I decided to stay up there. Maybe forever. It was just so beautiful. I dug in to the cookie I had brought from this amazing restaurant/ coffee house/ music venue called the Tramontane Cafe in Utica. It has delicious lunch and dinner food including homemade soup and awesome signature sandwiches. Their baked goods tho....Many of the staff there bake and have their own specialties so there's always something different. For this trip, I brought the classic giant chocolate cookie, knowing it would likely carry the most calorie/ sugar high bang for my buck. I buzzed around the summit riding that giddy wave of sugary delight, alternating between the DSLR and the point and shoot. The DSLR battery would eventually get cold and read dead so I'd put it back in my pocket to thaw. I knew it'd be slow going for me on the way down and I wanted to get back to Jeanette and Koda so I eventually got my stuff together and started the descent.

My legs were tired but my soul was totally rejuvenated. The day kept getting more gorgeous. I started running into solo dudes climbing up Basin. Everyone had very serious game faces on and did not want to chat. Several sections were steep on the way down. If you like suicidal butt slides, this would be the place for you. I gingerly lowered myself down, turning around and down-climbing as if on a ladder a few times which was really effective. Will def do more of that in the future.
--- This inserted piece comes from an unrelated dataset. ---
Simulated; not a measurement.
{"formula": "Sr11(CN2)2N6", "space_group": "P4_2/mnm", "property": "relaxed structure and formation energy", "method": {"name": "r²SCAN", "program": "dft", "known_error": "On compounds other than oxides and halides in our tests, it missed measured formation enthalpies by 0.06 eV per atom and volumes by 1.6% on average. Its competing phases and elements may have used any of our builds. Put on one zero, their energies agreed within 0.13 meV per atom in nine of ten, but about one magnetic run in fifty ended in another state."}, "notes": ["A learned potential took the relaxation's first steps, and DFT finished it. No distortion of lower symmetry was looked for, except any that an order of spins or orbitals brings, so the crystal may be unstable against one.", "The hull is built from a list of measured and predicted phases of these elements, in the same method. Most of those were relaxed by a learned potential and then loosely by DFT, which in a few left the potential's cell as it was.", "A label such as Sr1 counts that element's sites, in the structure's order.", "Our list of phases has no other structure of this formula, so none was compared.", "The relaxed crystal is itself among the listed phases, one from the Materials Project."], "values": {"formation_energy_eV_per_atom": -0.807, "energy_above_hull_meV_per_atom": 0, "cohesive_energy_eV_per_atom": 4.41, "band_gap_eV": 0.87, "gap_is_direct": true, "least_direct_gap_eV": 0.87, "density_g_per_cm3": 4.1, "volume_Å3_per_atom": 19.87, "magnetic_order": "none", "dimensions_of_bonding": 3, "is_polar": false, "nearest_neighbours_Å": {"C–N": 1.23, "Sr–N": 2.45}, "neighbours": {"Sr1": "6 N (2 at 2.70 and 4 at 2.77 Å) [SrN₆ octahedron]", "Sr2": "6 N (2 at 2.59, 2 at 2.78 and 2 at 3.01 Å) [SrN₆ octahedron, uneven bonds, angles 88 to 97°]", "Sr3": "4 N (2 at 2.53, 1 at 2.62 and 1 at 2.95 Å) [SrN₄, with angles of 96, 99, 101 and 127°]", "Sr4": "5 N (1 at 2.45, 2 at 2.65 and 2 at 2.80 Å) [SrN₅ square pyramid]", "C": "2 N at 1.23 and 1.24 Å (180° apart)", "N1": "1 C at 1.24 Å and 5 Sr (1 at 2.70 and 4 at 2.80 Å)", "N2": "1 C at 1.23 Å and 4 Sr (2 at 2.78 and 2 at 2.95 Å)", "N3": "6 Sr (2 at 2.45, 2 at 2.59 and 2 at 2.77 Å)", "N4": "6 Sr (5 at 2.53 to 2.65 and 1 at 3.01 Å)"}, "shortest_distances_of_other_pairs_Å": {"Sr–Sr": 3.39}, "lowest_mixture_of_other_formulas": [{"formula": "Sr4(CN2)N2", "space_group": "Pnma", "share_of_atoms": 0.783, "formation_energy_eV_per_atom": -0.842, "structure_is_from": "the Materials Project"}, {"formula": "Sr2N", "space_group": "R-3m", "share_of_atoms": 0.13, "formation_energy_eV_per_atom": -0.683, "structure_is_from": "the Materials Project"}, {"formula": "SrN", "space_group": "C2/m", "share_of_atoms": 0.087, "formation_energy_eV_per_atom": -0.679, "structure_is_from": "the Materials Project"}], "energy_above_that_mixture_meV_per_atom": 0}, "structure": {"cell": {"a": 15.372, "c": 3.868}, "sites": [["Sr", "2a", 0, 0, 0], ["Sr", "4f", 0.1705, 0.1705, 0], ["Sr", "8i", 0.1185, 0.6118, 0], ["Sr", "8i", 0.2948, 0.4795, 0], ["C", "4g", 0.1813, 0.8187, 0], ["N", "4g", 0.1244, 0.8756, 0], ["N", "4g", 0.2379, 0.7621, 0], ["N", "4g", 0.4087, 0.5913, 0], ["N", "8i", 0.0328, 0.31, 0]], "relaxed_in": "r²SCAN", "before_relaxation": {"source": "a calculated one from the Materials Project", "space_group": "P4_2/mnm", "cell": {"a": 15.507, "c": 3.888}, "sites": [["Sr", "2a", 0, 0, 0], ["Sr", "4f", 0.1706, 0.1706, 0], ["Sr", "8i", 0.1181, 0.6106, 0], ["Sr", "8i", 0.2949, 0.4798, 0], ["C", "4g", 0.1818, 0.8182, 0], ["N", "4g", 0.1249, 0.8751, 0], ["N", "4g", 0.2383, 0.7617, 0], ["N", "4g", 0.4086, 0.5914, 0], ["N", "8i", 0.0321, 0.3103, 0]]}}, "notes_on_the_results": {"notes": ["Through its 4 to 6 N, each Sr shares edges with 3 to 12 Sr, and corners with 4 to 12 Sr (Sr–N–Sr 90 to 179°). That count leaves out C.", "The formation energy is relative to fcc Sr (ferromagnetic in r²SCAN, unlike the real metal; the moments lower that metal by about 8 meV per Sr atom), graphite and N₂ molecules.", "No moments survive from a start with parallel spins.", "The band gap is direct, at Γ.", "At its size, the gap in r²SCAN is typically 20 to 40% too narrow, by our tests, and can be under half the real one."]}, "run_times": {"relaxation_and_ground_state": ["The learned potential PET-MAD, first guess at the structure, which DFT may not use (46 atoms): 21 s on 4 vCPUs (AMD EPYC).", "r²SCAN single point, 2 runs (46 atoms): 17 s (40 k-points) and 21 s (12 k-points, spin-polarised) on 16 vCPUs (AMD EPYC).", "r²SCAN relaxation (46 atoms, 20 k-points, 6 steps): 29 s on 16 vCPUs (AMD EPYC).", "r²SCAN single point with band energies, 2 runs (46 atoms, 24 k-points): 18 s (bands at 3 k-points) and 37 s (bands at 42 k-points) on 16 vCPUs (AMD EPYC).", "Together these used 34 vCPU-minutes."]}}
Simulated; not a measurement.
{"formula": "ScInTe3", "space_group": "Cmc2_1", "property": "point defect", "of": {"defect": "Te vacancy", "site": ["Te", "4a", 0, 0.0582, 0.7542]}, "method": {"name": "r²SCAN+rVV10 supercell at one k-point, searched from several starting structures in PBEsol, corrected for its size, and set against HSE06's band edges", "program": "VASP 6.6.1, with our DFT code for the band edges and the permittivity, and pydefect 0.10.1 for the correction", "known_error": "Seven anion vacancies' levels were 0.6 eV from measured ones on average; formation energies were 0.5 eV off for Schottky and Frenkel pairs, nearly all in halides, and a like calculation of neutral oxygen vacancies was 0.8 eV off."}, "notes": ["Charges from +2 to −2 were calculated, in a supercell of 50 atoms whose images lie 11.1 Å apart. There, at one mean-value k-point, away from Γ, VASP relaxed 16 defect structures with PBEsol, and then, with r²SCAN+rVV10, the best at each charge that the defect held. A relaxation stops, often at its first step in the second functional, once it is predicted to gain under 4 meV more in the first or 8 meV in the second, and that gain is counted. One that runs out of steps may have up to 50 meV left. The size correction (after Kumagai and Oba) uses a static permittivity of 9.3 to 18.2 by axis. Of three sites it is on the one that is lowest at a charge of +2, by 0.30 and 0.59 eV in PBEsol. Its other charges were started only there, and on another site its levels may differ.", "The remaining notes are on the crystal's structure and ground state.", "Without spin–orbit coupling, a narrow gap in r²SCAN+rVV10 of a compound of Sb, Te, Hg or Tl can be too wide as well as too narrow.", "With spin–orbit coupling a gap in r²SCAN+rVV10 is usually too narrow, so it needn't be nearer the real one than the gap without."], "caution": "Some of these results are doubtful; see the notes after them.", "structure": {"cell": {"a": 4.281, "b": 21.829, "c": 7.065}, "sites": [["Sc", "4a", 0, 0.1675, 0], ["In", "4a", 0, 0.3809, 0.0804], ["Te", "4a", 0, 0.0582, 0.7542], ["Te", "4a", 0, 0.2683, 0.2816], ["Te", "4a", 0, 0.3964, 0.695]], "relaxed_in": "r²SCAN+rVV10", "starting_structure": "a calculated one from the Alexandria database"}, "values": {"host_band_gap_eV": 1.16, "stable_charges": [2, 0], "further_charges_may_be_stable": true, "transition_levels": [{"charges": "+2/0", "above_valence_band_eV": 0.04, "below_conduction_band_eV": 1.12}], "formation_energy_with_fermi_level_at_valence_band_top_eV": {"+2": 1.44, "+1": 2.32, "0": 1.52}, "formation_energy_with_fermi_level_in_mid_gap_eV": 1.52, "growth_for_these_energies": {"favours_the_defect": "most", "chemical_potentials_from_elements_at_0_K_eV": {"Te": -0.28}, "in_equilibrium_with": ["the phases into which the crystal would decompose, in its place", "solid In₂Te₃ from our own calculations", "solid In₇Te₁₀ from the Materials Project"]}, "opposite_growth": {"chemical_potentials_from_elements_at_0_K_eV": {"Te": -0.01}, "in_equilibrium_with": ["the phases into which the crystal would decompose, in its place", "solid In₂Te₃ from our own calculations", "solid In₂Te₅ from the Materials Project"], "adds_to_formation_energy_eV": 0.26}}, "ground_state": {"method": "r²SCAN+rVV10", "program": "our DFT code", "energy_above_hull_meV_per_atom": 18, "magnetic_order": "none"}, "notes_on_the_results": {"notes": ["Aligned by the mean electrostatic potential, HSE06's valence-band top lies 0.19 eV below r²SCAN+rVV10's, and its conduction-band bottom 0.23 eV above r²SCAN+rVV10's, whose gap is 0.74 eV with the supercell's settings. These values leave out spin–orbit coupling, which narrows the ground state's gap by 0.27 eV. Unless it is said below, a deep level stays put while those edges move, so its depth changes by that edge's shift.", "The level (+2/0) takes more than one electron at once (negative U), and there the charge +1 lies 0.84 eV higher.", "At a charge of +2, one In atom nearby moves 1.1 Å away from the site, and then has 4 Te at 2.70 to 3.28 Å, while one other In atom moves 1.0 Å away from the site. At a charge of 0, its 2 nearest In (at first 2.80 Å away) move about 0.5 Å inwards, and its nearest Sc (at first 2.95 Å away) moves about 0.3 Å outwards. At a charge of −2, its 2 nearest In (at first 2.80 Å away) move about 0.6 Å inwards, and its nearest Sc (at first 2.95 Å away) moves about 0.15 Å inwards.", "These energies put the crystal 18 meV per atom above its competing phases of other formulas, which is within the functional's error, so it is taken as level with them, which narrows the chemical potentials' range or fixes them.", "The following capture's numbers are only for information, and aren't settled, since the energy of one of its two charges isn't. At a charge of −2 the defect can capture a hole from the valence-band top, which frees 0.98 eV. The atoms then move, by 7.2 amu^½ Å in mass-weighted distance, and give 0.19 eV to phonons, so the emission peaks at 0.79 eV. Of that relaxation, 0.04 eV is the correction for the cell's size, mostly for the ions' polarisation beyond it. The motion and its forces are only those within the cell. By the forces that set off that motion, the phonons' mean energy is 18 meV, and so the Huang–Rhys factor is 11. That makes the band 0.14 eV wide at half its height in the cold, and 0.24 eV at 300 K. The two states' parabolas cross 0.80 eV up, which is the classical barrier to capture without light. Any error in HSE06's gap passes into these energies. This capture is at the level (−1/−2), 0.98 eV above the valence-band top and 0.18 eV below the conduction-band bottom. That isn't among the levels above, since the state at a charge of −1 misses being stable by 0.00 eV where it comes nearest. In that state, with one unpaired electron and 44% of the atoms' spin on two In and one Te, its 2 nearest In (at first 2.80 Å away) move about 0.6 Å inwards, and its nearest Sc (at first 2.95 Å away) moves about 0.2 Å outwards.", "That near the valence-band top, and at so high a charge, (+2/0) may not lie in the gap at all, given the error of the correction for the cell's size.", "The energy at a charge of −2 turns on whether one of its orbitals shifts with a band edge from r²SCAN to HSE06, so neither that nor its levels are settled. Whether a charge more negative than 0 is stable isn't known, since that turns on an energy that this method can't give.", "These numbers aren't settled, and are only for information. With the Fermi level at the valence-band top, the formation energy came out at 2.51 eV at a charge of −1 and 3.49 eV at −2. Counted from the valence-band top, the runs put the level (0/−2) at 0.99 eV.", "The level (+2/0) lies inside r²SCAN's own valence band, and would leave the gap if it moved with that edge to HSE06's. Only the nearest neighbours are listed, so longer bonds may be left out."]}, "run_times": {"this_property": ["Our DFT code, r²SCAN single point, 2 runs (10 atoms): 9 s (36 k-points) and 17 s (120 k-points) on 4 vCPUs (AMD EPYC 9R45).", "Our DFT code, r²SCAN single point with band energies (10 atoms, 60 k-points, bands at 103 k-points): 14 s on 16 vCPUs (AMD EPYC).", "Our DFT code, r²SCAN single point with band energies, 2 runs (10 atoms): 17 s (60 k-points, bands at 16 k-points) and 19 s (80 k-points, bands at 4 k-points) on 4 vCPUs.", "Our DFT code, HSE06 single point (10 atoms, 80 k-points): 1.8 min on 32 vCPUs (AMD EPYC).", "Our DFT code, r²SCAN DFPT Γ-point phonons, permittivity and Born charges with their ground state (10 atoms, 60 k-points, 240-point k-mesh for the density and further k-points of its own for the field's response): 16 min on 4 vCPUs (Intel Xeon Platinum 8488C).", "pydefect, finite-size charge corrections, 18 runs: 2 to 3 s each on 4 vCPUs, summing to 40 s.", "Its runs, timed or not, include those on the perfect crystal, and any on an element, but not those behind its hull of competing phases."]}}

I had Shorey shortcut all to myself :) I can't imagine why: a "shortcut" that's uphill both ways. I got an ear-full of black cap chickadees celebrating the warm and sunny day. I paused often to catch my breath and take still more pictures of the views to the northwest. On this hike there are many miles of views. It's truly incredible. Especially after spending so much time below treeline this winter hiding from the cold. Once over the height of land, I finally got my legs back under me and picked up speed, getting me down to the Phelps trail in a hurry. I chatted with a guy cutting through the ice of Johns Brook for camp water. He and his group were hoping to climb Haystack if they got their chores done quickly enough. I strongly encouraged him to give it a shot with how gorgeous it was.
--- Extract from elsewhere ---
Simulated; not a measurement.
{"formula": "Sc4IrPd2Zn", "space_group": "R-3m", "property": "optical response and colour of a metal", "method": {"name": "r²SCAN", "program": "dft", "known_error": "In our tests on 21 metals, its reflectance near 633 nm missed the measured one by 4 percentage points in the median, but by 19 to 28 in copper, TiN and AuAl₂, and in an earlier test by 38 in VN."}, "notes": ["The spectrum is that of independent particles, without local fields or spin–orbit coupling. The free electrons' damping isn't calculated, but taken as 0.1 eV. The transitions between bands are smeared by 0.1 eV, and their lifetimes, which would smooth peaks and dips, are left out.", "A reflectance is a flat surface's at normal incidence, and the colour is that of its mirror reflection in daylight. They and ε are means over polarisations. The film is free-standing and has that mean ε, and the sunlight is AM1.5G. The sphere is far smaller than the wavelength, and a value for a range is a mean over photon energy. The dip is the lowest clear local minimum from 390 to 750 nm, and its place is only rough.", "The lowest plasmon is taken as the first energy at which ε₁ rises through zero with an ε₂ under 2, or under 5 if that zero is sharp. The strongest peak of energy loss can lie far higher. Over 8 eV ε₁ often grazes zero, so the plasmon can be many eV wide, and another zero could have counted. Its energy hasn't been tested against measurement."], "values": {"unscreened_plasma_energy_of_free_electrons_eV": 4.57, "least_unscreened_plasma_energy_over_polarisations_eV": 4.5, "polarisation_of_plasmon_and_onset": "none, as they are those of the mean ε", "lowest_plasmon_eV": 12.57, "interband_onset_eV": null, "reflectance_percent": {"450 nm": 33, "550 nm": 44, "633 nm": 47, "650 nm": 48}, "permittivity_at_633_nm": {"ε1": -2.0, "ε2": 9.9}, "dip_in_reflectance": {"wavelength_nm": 410, "reflectance_percent": 30}, "interband_ε2": {"0.5 eV": 92, "0.75 eV": 47, "1 eV": 22, "1.25 eV": 14, "1.5 eV": 9.7, "2 eV": 9.8, "3 eV": 6.7, "5 eV": 11}, "plasmonic_quality_−ε1/ε2_at_633_nm": 0.2, "colour_CIELAB": {"L*": 72, "a*": 0, "b*": 12, "C*": 12}, "sunlight_absorbed_by_an_opaque_piece_percent": 41, "daylight_through_a_10_nm_film_percent": 43, "width_of_hyperbolic_range_eV": 0.0, "absorption_of_a_small_sphere_in_water_um2_per_um3": {"400 to 700 nm": 25, "700 to 1350 nm": 7.6}, "mean_interband_ε2_from_800_to_2500_nm": 31}, "structure": {"cell": {"a": 4.634, "c": 22.843}, "sites": [["Sc", "6c", 0, 0, 0.1212], ["Sc", "6c", 0, 0, 0.3719], ["Ir", "3a", 0, 0, 0], ["Pd", "6c", 0, 0, 0.2485], ["Zn", "3b", 0, 0, 0.5]], "relaxed_in": "r²SCAN", "starting_structure": "a calculated one from the Alexandria database"}, "ground_state": {"method": "r²SCAN", "program": "dft", "energy_above_hull_meV_per_atom": 4, "magnetic_order": "none"}, "notes_on_the_results": {"notes": ["The free electrons' plasma energy is 4.57 eV (4.5 across c and 4.7 along c). The mean ε₁ first rises through zero at 2.48 eV, but with an ε₂ of 8.1 that is too damped to count as a plasmon. The lowest zero that is sharp, or has little loss, is the plasmon at 12.57 eV.", "Up to 8 eV, the mean ε₂ of the transitions between bands has a local peak of 14 at 4.4 eV. It is already over 1 at 0.3 eV, the lowest energy that is looked at, so no onset is given. A clear window, in which it stays under 1 just above the plasmon, is looked for only where the plasmon lies under 5 eV.", "Between 0.5 and 5 eV, a small sphere of it in water absorbs with its most prominent peak at 2.65 eV, where its cross-section for each volume is 28 μm² per μm³ and ε is 1.1 + 7.1i for the polarisation that absorbs most. By 5 eV that cross-section has risen further, to 47. The sphere's plasmon needs ε₁ near −3.5 and a small ε₂.", "From 4.60 eV to 4.77 eV, ε₁ is negative for one polarisation and positive for another. But to count as hyperbolic it has to be larger in size than ε₂ in both, and no such range is 0.05 eV wide. Within that stretch it comes nearest at 4.68 eV, where ε is 0.16 + 12i across c and −0.95 + 14i along c."]}, "run_times": {"this_property": ["r²SCAN single point with independent-particle optics (8 atoms, 500 k-points, 134 bands, k·p interpolation between the k-points): 82 s on 4 vCPUs (AMD EPYC)."]}}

Now the long walk to Johns Brook Lodge. The woods were full of pine trees and sunlight. The trail was mellow under foot. I was talking to myself hahaha. I thought of my wife and how she makes time pass: I created a sci-fi short story and narrated it out loud. Would've been a funny moment to run into someone. I eventually caught up with two campers around the confluence of Hogback Brook and Johns Brook. They were wearing microspikes and carrying MSR's. They mentioned as we chatted that someone told them they needed to be wearing snowshoes the day before. I let them know that indeed it was the rules and they could get a ticket. I did so in a way that conveyed the information but didn't sound like I was scolding them, just trying to help them avoid a ticket. I feel like this is a much more effective method of education rather than the scold I hear so often from other winter hikers. Once a person is on the defense, their ears and brain are closed.
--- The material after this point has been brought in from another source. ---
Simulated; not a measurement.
{"fragment": "CH2CCH", "formula": "C3H3", "face": "Ru(10-11)", "about": "Part of a network of reactions for the thermal atomic layer deposition of Ru on itself. The slab was cut from the crystal at rev-vdW-DF2's lattice (a = 2.711, c = 4.276 Å), and is 6.5 Å thick, with its lowest 50% of atoms held. In rev-vdW-DF2 its surface energy is 10% above that of the lowest face that was tried, (0001). In rev-vdW-DF2's tests of this slab with Cl, CO and an adatom, a finer k-mesh than the energies' moved an energy of adsorption by up to 0.02 eV (1.0%), a wider cell (where the site was the same) by 0.008 eV (0.4%), and more held layers by 0.09 eV (4.8%), where the percentages are of those energies' mean size.", "method": "Plane-wave PAW DFT. rev-vdW-DF2 made the structures and vibrations, from starts that learned potentials proposed, and r²SCAN+rVV10, optB88-vdW and RPBE are single points on those structures. optB88-vdW is close kin to rev-vdW-DF2, so their agreement shows little, and RPBE has no dispersion, so it binds large fragments too weakly. A star marks what is adsorbed. Each fragment is alone in its cell on a clean face, where a film that grows is crowded and rough. Energies are electronic, with no zero-point energy unless they say so. The slab is Ru56, with its lowest 28 atoms held, in a cell of 0.93 nm² by 22.5 Å, with a dipole correction. Its k-mesh is 2×2 shifted for structures and 3×3 for energies, which are extrapolated from a Gaussian smearing of 0.2 eV. Each energy had a search for lower electronic states. rev-vdW-DF2's also tested for a magnet, and the other methods have spin only where it found one. Free molecules and solids were relaxed in rev-vdW-DF2 too, in cells and meshes of their own, and each method has one cutoff for them and the slab. Atoms count as bonded within 1.22 times the sum of their covalent radii plus 0.1 Å, and hollows of different stacking aren't told apart.", "search": "The learned potential PET-MAD relaxed 112 starts, which were made by docking it at random sites. It then tried 64 changes to the lowest. Another learned potential relaxed 144 more starts. DFT relaxed 5 of the proposed structures.", "known_errors": ["Against 9 binding energies of H, O and small molecules on Ru, Rh and Ir, derived from measurements, the mean absolute error was 0.33 eV (29% of the mean size) in rev-vdW-DF2, 0.49 (43%) in r²SCAN+rVV10, 0.33 (29%) in optB88-vdW and 0.29 (25%) in RPBE. In rev-vdW-DF2, all of them were too strong. RPBE's error is mostly that of NH₃ and two alkanes, which it binds too weakly or not at all. In rev-vdW-DF2, 7 differences between them of over 0.2 eV (0.61 on average) were 25% off, and 100% had the right sign. So rev-vdW-DF2 missed our pass mark (0.2 eV and 25%, with differences under 50% off and 85% right in sign). Trends between faces are barely tested. No measured case had a halogen, a precursor or a large ligand, or was on Mo or a compound.", "A random 75 early fragments were searched again, about three times as hard and from another seed. In rev-vdW-DF2 that found a state over 0.1 eV lower (3% of a mean formation energy) in 6 of them, by at most 0.8 eV. The larger ones among them had had about 50 to 65 starts on PET-MAD, where later ones have 112."], "formation_energy_eV": {"reaction": "3 CH4(g) → CH2CCH* + 4.5 H2(g)", "rev-vdW-DF2": 1.94, "r²SCAN+rVV10": 2.16, "optB88-vdW": 2.09, "RPBE": 3.21, "range": "1.27 eV, 54% of their mean size (0.22 eV without RPBE)", "signs": "agree"}, "in_rev-vdW-DF2": {"bonded": "C to 2 Ru (×3)", "bonds_to_the_slab_Å": {"C1–Ru(s)": [2.09, 2.1], "C3–Ru(s)": [2.05, 2.17], "C4–Ru(s)": [2.2, 2.48]}, "own_bonds_Å": {"C1–H2": 1.1, "C1–C3": 1.42, "C3–C4": 1.44, "C4–H5": 1.14, "C4–H6": 1.1}, "bader_charge_e": -0.66, "bader_charges_e": {"C1": -0.33, "H2": 0.06, "C3": -0.26, "C4": -0.2, "H5": 0.0, "H6": 0.06}, "work_function_eV": {"clean": 5.2, "with_it": 4.75}, "d_band_centre_of_the_bonded_atoms_when_clean_eV": -1.38, "largest_move_of_a_slab_atom_Å": 0.1, "wavenumbers_cm-1": "179 227 317 348 403 453 562 631 657 874 921 971 1034 1289 1393 2568 2947 3002", "poses_and_their_eV_above_it_on_the_structures_mesh": [["C to 2 Ru (×3)", 0.0], ["C to 2 Ru (×2); C to 1 Ru", 0.05], ["C to 3 Ru (×2); C to 1 Ru", 0.16]], "structure_Å": "C1 0.00 0.00 1.44; H2 -0.47 0.08 2.44; C3 1.41 -0.07 1.27; C4 2.53 0.67 1.76; H5 3.48 0.08 1.99; H6 2.42 1.48 2.50; Ru(s) -0.74 1.42 0.08; Ru(s) -0.76 -1.40 0.08; Ru(s) 1.96 1.37 -0.25; Ru(s) 1.91 -1.35 -0.26; Ru(s) 4.19 0.00 0.05"}, "run_times": ["a search for a fragment's poses with the learned potential PET-MAD (62 atoms): 305 s on 16 vCPUs (Intel Xeon).", "relaxations with a learned potential, and not DFT (62 atoms): 14 s on one shared H100.", "rev-vdW-DF2 relaxation of a slab, 6 runs (56 to 62 atoms): 27 to 150 s each on 16 vCPUs (AMD EPYC, Intel Xeon).", "rev-vdW-DF2 single point on a slab, with a search for lower electronic states, 4 runs (56 to 62 atoms): 19 to 520 s each on 16 vCPUs (AMD EPYC, Intel Xeon).", "r²SCAN+rVV10 single point on a slab, with a search for lower electronic states, 2 runs (56 to 62 atoms): 117 to 134 s each on 16 vCPUs (AMD EPYC).", "optB88-vdW single point on a slab, with a search for lower electronic states, 2 runs (56 to 62 atoms): 39 to 45 s each on 16 vCPUs (AMD EPYC).", "RPBE single point on a slab, with a search for lower electronic states, 2 runs (56 to 62 atoms): 65 to 94 s each on 16 vCPUs (Intel Xeon).", "rev-vdW-DF2 force constants of an adsorbate by finite differences in the DFT code (62 atoms): 394 s on 16 vCPUs (AMD EPYC)."]}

JBL looked really pretty and all eco-cool with it's solar panels. I got to the warming hut and was warmly welcomed by Jay (like the letter). Her and the other woman (Caryn I believe?) were spending Friday-Sunday in the cozy little cabin, doling out hot chocolate and mocha's. I chose the mocha looking forward to a bit of a caffeine kick along with the sugar. I really love chatting with folks you meet along the trail and since no one wanted to chat coming of Basin I was glad to get my folksy fix. I hiked out. It went fairly quickly with the help of the warming hut staff. I got back to my car at 4:15, a 10.5 hour day covering around 19 miles. Certainly not my fastest day in the woods but maybe one of my favorites. While I have a few more peaks left to climb to finish my winter round, this was it. This was the big one. A day I'll never forget.